The investigators also looked at the male variability hypothesis — the idea that males are more variable in their performance, and their predominance at the top is balanced by their predominance at the bottom. The study found however that greater male variation in math achievement varies widely across countries, and is not found at all in some countries.
In sum, the cross-country variability in performance in regard to gender indicates that the most likely cause of any differences lies in country-specific social factors. These could include perception of abilities as fixed vs malleable, attitude toward math, gender beliefs.
A popular theory of women’s underachievement in math concerns stereotype threat (first proposed by Spencer, Steele, and Quinn in a 1999 paper). I have reported on this on several occasions. However, a recent review of this research claims that many of the studies were flawed in their methodology and statistical analysis.
Of the 141 studies that cited the original article and related to mathematics, only 23 met the criteria needed (in the reviewers’ opinion) to replicate the original study:
- Both genders tested
- Math test used
- Subjects recruited regardless of preexisting beliefs about gender stereotypes
- Subjects randomly assigned to experimental conditions
Of these 23, three involved younger participants (< 18 years) and were excluded. Of the remaining 20 studies, only 11 (55%) replicated the original effect (a significant interaction between gender and stereotype threat, and women performing significantly worse in the threat condition than in the threat condition compared to men).
Moreover, half the studies confounded the results by statistically adjusting preexisting math scores. That is, the researchers tried to adjust for any preexisting differences in math performance by using a previous math assessment measure such as SAT score to ‘tweak’ the baseline score. This practice has been the subject of some debate, and the reviewers come out firmly against it, arguing that “an important assumption of a covariate analysis is that the groups do not differ on the covariate. But that group difference is exactly what stereotype threat theory tries to explain!” Note, too, that the original study didn’t make such an adjustment.
So what happens if we exclude those studies that confounded the results? That leaves ten studies, of which only three found an effect (and one of these found the effect only in a subset of the math test). In other words, overwhelmingly, it was the studies that adjusted the scores that found an effect (8/10), while those that didn’t adjust them didn’t find the effect (7/10).
The power of the adjustment in producing the effect was confirmed in a meta-analysis.

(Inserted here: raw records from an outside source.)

K 6.105 3.42 12.603
F -0.004 5.42 12.797
F 4.074 5.42 12.797
Cs 2.035 7.628 13.038
Cs 6.105 7.629 13.039
F 2.035 10.704 13.451
F 6.105 10.705 13.452
F 0 12.695 13.717
Mg 2.035 12.664 13.723
F 4.07 12.693 13.723
Mg 6.105 12.664 13.723
F 2.037 14.635 13.956
F 6.103 14.635 13.957
F 0 16.55 14.095
Mg 2.034 16.598 14.124
F 4.07 16.556 14.082
Mg 6.106 16.598 14.124
F 2.035 18.693 14.262
F 6.105 18.693 14.262
Mg -0.001 1.246 14.399
Mg 4.071 1.247 14.399
F 2.035 1.288 14.442
F 6.105 1.295 14.429
F 0.002 3.21 14.567
F 4.068 3.21 14.567
F 6.105 5.15 14.806
Mg 0 5.181 14.801
F 2.035 5.152 14.8
Mg 4.07 5.181 14.801
F 0 7.14 15.072
F 4.07 7.141 15.073
Cs 0 10.216 15.485
Cs 4.07 10.217 15.486
F 2.031 12.425 15.726
F 6.109 12.425 15.727
K 0 14.425 15.92
K 4.07 14.434 15.922
F 2.036 16.415 16.124
F 6.104 16.415 16.124
Cs 0 18.493 16.338
Cs 4.07 18.504 16.311
F -0.015 1.131 16.427
F 4.085 1.131 16.427
K 2.035 3.025 16.615
K 6.105 3.028 16.622
F 0.002 4.885 16.786
F 4.068 4.886 16.786
Cs 2.033 7.167 17.251
Cs 6.107 7.169 17.252
F 2.029 10.264 17.662
F 6.111 10.264 17.662
F 0 12.282 17.735
Mg 2.029 12.278 17.738
F 4.07 12.265 17.719
Mg 6.111 12.278 17.738
F 2.041 14.256 17.837
F 6.099 14.256 17.837
F 0 16.181 18.098
F 4.07 16.243 18.108
Mg 2.012 16.255 18.169
Mg 6.128 16.255 18.169
Mg 0.021 0.86 18.363
Mg 4.049 0.86 18.363
F 2.035 0.871 18.515
F 2.06 18.398 18.479
F 6.08 18.398 18.479
F 6.105 0.793 18.642
F -0.018 2.744 18.749
F 4.088 2.745 18.748
Mg 0 4.692 18.737
Mg 4.07 4.694 18.736
F 2.035 4.633 18.784
F 6.105 4.648 18.783
F 0.003 6.552 19.207
F 4.067 6.555 19.206
Cs 0 10.006 19.72
Cs 4.07 9.974 19.7
F 2.04 12.14 19.718
F 6.1 12.14 19.718
K 4.07 14.058 19.734
K 0 14.176 19.81
F 2.129 15.864 20.059
F 6.011 15.864 20.059
Cs 4.07 17.897 20.626

A (100) slab (18 Cs, 78 F, 12 K and 24 Mg atoms), relaxed in r2SCAN+rVV10 with the first 44 atoms held:
132
Lattice="4.07 0 0 0 38.8683 0 0 0 26.555" pbc="T T F"
F 0 0 12.26
Mg 0 2.106 12.26
F 2.035 2.158 12.26
F 0 4.068 12.26
Mg 0 6.024 12.26
F 2.035 6.014 12.26
F 0 8.005 12.26
Cs 0 11.161 12.26
F 2.035 13.42 12.26
K 0 15.35 12.26
F 2.035 17.276 12.26
Cs 0 19.434 12.26
F 2.035 21.593 12.26
K 0 23.519 12.26
F 2.035 25.448 12.26
Cs 0 27.708 12.26
F 0 30.864 12.26
Mg 0 32.844 12.26
F 2.035 32.854 12.26
F 0 34.8 12.26
F 2.035 36.71 12.26
Mg 0 36.762 12.26
Cs 2.035 0 14.295
F 0 2.158 14.295
K 2.035 4.085 14.295
F 0 6.014 14.295
Cs 2.035 8.274 14.295
F 2.035 11.429 14.295
F 0 13.42 14.295
Mg 2.035 13.41 14.295
F 2.035 15.366 14.295
F 0 17.276 14.295
Mg 2.035 17.328 14.295
F 2.035 19.434 14.295
Mg 2.035 21.54 14.295
F 0 21.593 14.295
F 2.035 23.502 14.295
F 0 25.448 14.295
Mg 2.035 25.459 14.295
F 2.035 27.439 14.295
Cs 2.035 30.595 14.295
F 0 32.854 14.295
K 2.035 34.784 14.295
F 0 36.71 14.295
Cs 0 19.434 7.929
Cs 0 11.291 8.032
Cs 0 27.577 8.032
F 0 0 8.068
F 2.035 2.053 8.142
F 0 3.979 8.139
F 0 7.846 8.057
F 0 31.023 8.057
F 0 34.89 8.139
F 2.035 36.815 8.142
F 2.035 5.896 8.24
F 2.035 13.454 8.237
F 2.035 25.414 8.237
F 2.035 32.972 8.24
Mg 0 2.03 8.275
Mg 0 5.931 8.301
F 2.035 17.247 8.26
F 2.035 21.621 8.26
Mg 0 32.938 8.301
Mg 0 36.838 8.275
K 0 15.382 8.388
K 0 23.487 8.388
Cs 2.035 8.24 10.069
F 2.035 11.398 10.106
F 2.035 19.434 10.13
F 2.035 27.47 10.106
Cs 2.035 30.628 10.069
Cs 2.035 0 10.193
F 0 2.134 10.249
K 2.035 4.048 10.197
F 0 13.396 10.235
Mg 2.035 13.394 10.232
F 0 17.327 10.219
Mg 2.035 17.358 10.225
F 0 21.541 10.219
Mg 2.035 21.51 10.225
F 0 25.473 10.235
Mg 2.035 25.475 10.232
K 2.035 34.821 10.197
F 0 36.734 10.249
F 0 5.961 10.261
F 2.035 15.366 10.277
F 2.035 23.502 10.277
F 0 32.907 10.261
Mg 0 2.076 16.33
F 2.035 2.107 16.336
F 0 4.068 16.278
Mg 0 6.041 16.323
F 2.035 6.039 16.32
F 2.035 13.473 16.294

Now these researchers aren’t saying that stereotype threat doesn’t exist, or that it doesn’t have an effect on women in this domain. Their point is that the size of the effect, and the evidence for the effect, has come to be regarded as greater and more robust than the research warrants.
At a practical level, this may have led to too much emphasis on tackling this problem at the expense of investigating other possible causes and designing other useful interventions.
Kane, J. M., & Mertz, J. E. (2012). Debunking Myths about Gender and Mathematics Performance. Notices of the AMS, 59(1), 10-21.